Born and raised in the Colorado sunshine and bright blue sky, I often wish I was a southern belle, but I don’t think it’s meant to be.
I am a little bit spicy, though, in personality and style.
And in addition to spice in my life, I also really like the idea of shrimp and corn grits together.
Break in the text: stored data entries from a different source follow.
Computed values

Compound & Symmetry & Case & Functional & Surface energy [J/m²] \\
\hline
VZn2 & I4/mmm & (001) surface & r2SCAN & 1.33 \\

tetragonal HfS₂ in I4̄2d, #122 was studied in DFT-PBE (remark: doubtful: it includes the strain energy of another functional's geometry), where its energy relative to the 1T phase equals 316.3 meV atom⁻¹.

Cu2SiTe2Se (Cmc21) by r²SCAN -> average volume per atom 24.1 Å³ per atom
Ca<sub>3</sub>(PO<sub>4</sub>)<sub>2</sub> (R-3) by r²SCAN -> average volume per atom 11.4 Å³ per atom [expt.: Ca3(PO4)2 (R-3m): volume = 11.42 Å³/atom (diffraction)]
LiSm2FeO6 (P21/c) by r²SCAN -> average volume per atom 10.9 Å³ per atom
Ca<sub>2</sub>PF (Pmmn) by r²SCAN -> average volume per atom 21.2 Å³ per atom
radium zinc oxide (RaZn<sub>2</sub>O<sub>3</sub>) (Immm) by HSE -> average volume per atom 13.8 Å³ per atom
strontium yttrium tantalum oxide (Sr<sub>2</sub>YTaO<sub>6</sub>) (I4/m) by r²SCAN -> average volume per atom 14.1 Å³ per atom [expt.: Sr2YTaO6 (P21/c): volume = 14.04 Å³/atom (293 K, diffraction)]
potassium bismuth telluride (K<sub>8</sub>Bi<sub>2</sub>Te) (Immm) by HSE -> average volume per atom 42.2 Å³ per atom
InAsTe<sub>3</sub> (R3m) by r2SCAN+rVV10 -> average volume per atom 29.7 Å³ per atom
TmCo2Ga3 (Cmcm) by r²SCAN -> average volume per atom 15.3 Å³ per atom
neodymium selenide (Nd<sub>5</sub>Se<sub>7</sub>) (C2/m) by r²SCAN -> average volume per atom 28.7 Å³ per atom
indium aluminum phosphide (In<sub>3</sub>AlP<sub>4</sub>) (I-42m) by r²SCAN -> average volume per atom 24.3 Å³ per atom
RbCuZrTe3 (P21/m) by r²SCAN -> average volume per atom 32.4 Å³ per atom
Dy2CO (R-3m) by r²SCAN -> average volume per atom 15.2 Å³ per atom
aluminum sulfide (Al<sub>11</sub>S<sub>16</sub>) (P-4m2) by r²SCAN -> average volume per atom 18.3 Å³ per atom
Zn2Ge2AsP3 (C2) by HSE -> average volume per atom 20.7 Å³ per atom
Y-Cu compound YCu<sub>3</sub> (Cmcm) by r²SCAN -> average volume per atom 16.0 Å³ per atom
Sr2Au6Si3 (R-3c), no spin by r²SCAN -> average volume per atom 19.7 Å³ per atom
SrSiO3 (Pm-3m) by r²SCAN -> average volume per atom 9.8 Å³ per atom [expt.: SrSiO3 (C2/c): volume = 14.92 Å³/atom (293 K, diffraction)]
Zr-Cu-Al compound Zr<sub>6</sub>Cu<sub>16</sub>Al<sub>7</sub> (Fm-3m) by r²SCAN -> average volume per atom 14.4 Å³ per atom
nickel palladium sulfide (Ni<sub>2</sub>PdS<sub>4</sub>) (Imma) by r2SCAN+rVV10 -> average volume per atom 15.8 Å³ per atom
indium telluride (In<sub>5</sub>Te) (P-1) by r2SCAN+rVV10 -> average volume per atom 27.6 Å³ per atom
copper molybdenum oxide (CuMo<sub>2</sub>O<sub>7</sub>) (P2/c) by r2SCAN+U -> average volume per atom 15.3 Å³ per atom
Nd-Mg compound Nd<sub>2</sub>Mg (Cmcm) by r2SCAN+rVV10 -> average volume per atom 31.3 Å³ per atom
iridium sulfide (Ir<sub>3</sub>S<sub>8</sub>) (R-3) by r²SCAN -> average volume per atom 16.7 Å³ per atom
olivine-type Cd<sub>2</sub>GeO<sub>4</sub> by r2SCAN+rVV10 -> average volume per atom 13.6 Å³ per atom [expt.: volume = 13.54 Å³/atom (diffraction)]
Tc-Fe compound TcFe<sub>5</sub> (P4/mmm) by r²SCAN -> average volume per atom 12.1 Å³ per atom
actinium iridium chloride (Ac<sub>4</sub>Ir<sub>2</sub>Cl) (R-3m) by r2SCAN+D4 -> average volume per atom 34.0 Å³ per atom
C15b NdMgNi<sub>4</sub> by r²SCAN -> average volume per atom 14.4 Å³ per atom
BaGa2Te2Se2 (Cccm) by HSE -> average volume per atom 33.1 Å³ per atom
indium niobium oxide (InNb<sub>3</sub>O<sub>9</sub>) (P2<sub>1</sub>) by r²SCAN -> average volume per atom 12.1 Å³ per atom
NiAuIn4 (P4/mmm) by r²SCAN -> average volume per atom 21.5 Å³ per atom
barium nickel silicide (Ba<sub>2</sub>Ni<sub>5</sub>Si<sub>4</sub>) (C2/m) by r²SCAN -> average volume per atom 18.2 Å³ per atom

I’ve actually never fried up grits in my kitchen, nor would I EVER order such gruel when eating out ~
but if you think about it, grits really are just white polenta –
– and I really do love polenta
FRESH POLENTA – which again, is just puréed corn: starch and sugar thickened through heat.
So, with a little sweet, a lot of heat, and the best of both of the two latter worlds with fresh corn kernels, we have ourselves a lovely little chowder.
Spicy Chili Coconut Shrimp and Sweet Corn Chowder
2 Tbs. coconut oil, divided
1/2 medium yellow onion, chopped
1 golden delicious or opal apple, cored and chopped
1 1/2 cup organic corn
sea salt and pepper
4 oz. wild caught baby shrimp
2-3 tsp. red chili paste
Heat 1 Tbs. coconut oil over medium heat. Sauté the onion, apple, and corn until soft. Season with salt and pepper. Puree with an immersion blender until smooth, but still a bit chunky. Transfer to serving bowl or plate.
Heat the remaining 1 Tbs. oil in the same pan. Add the shrimp and sauté until pink and translucent. Season with salt and add the chili paste.
Serve the spicy shrimp atop the sweet corn chowder.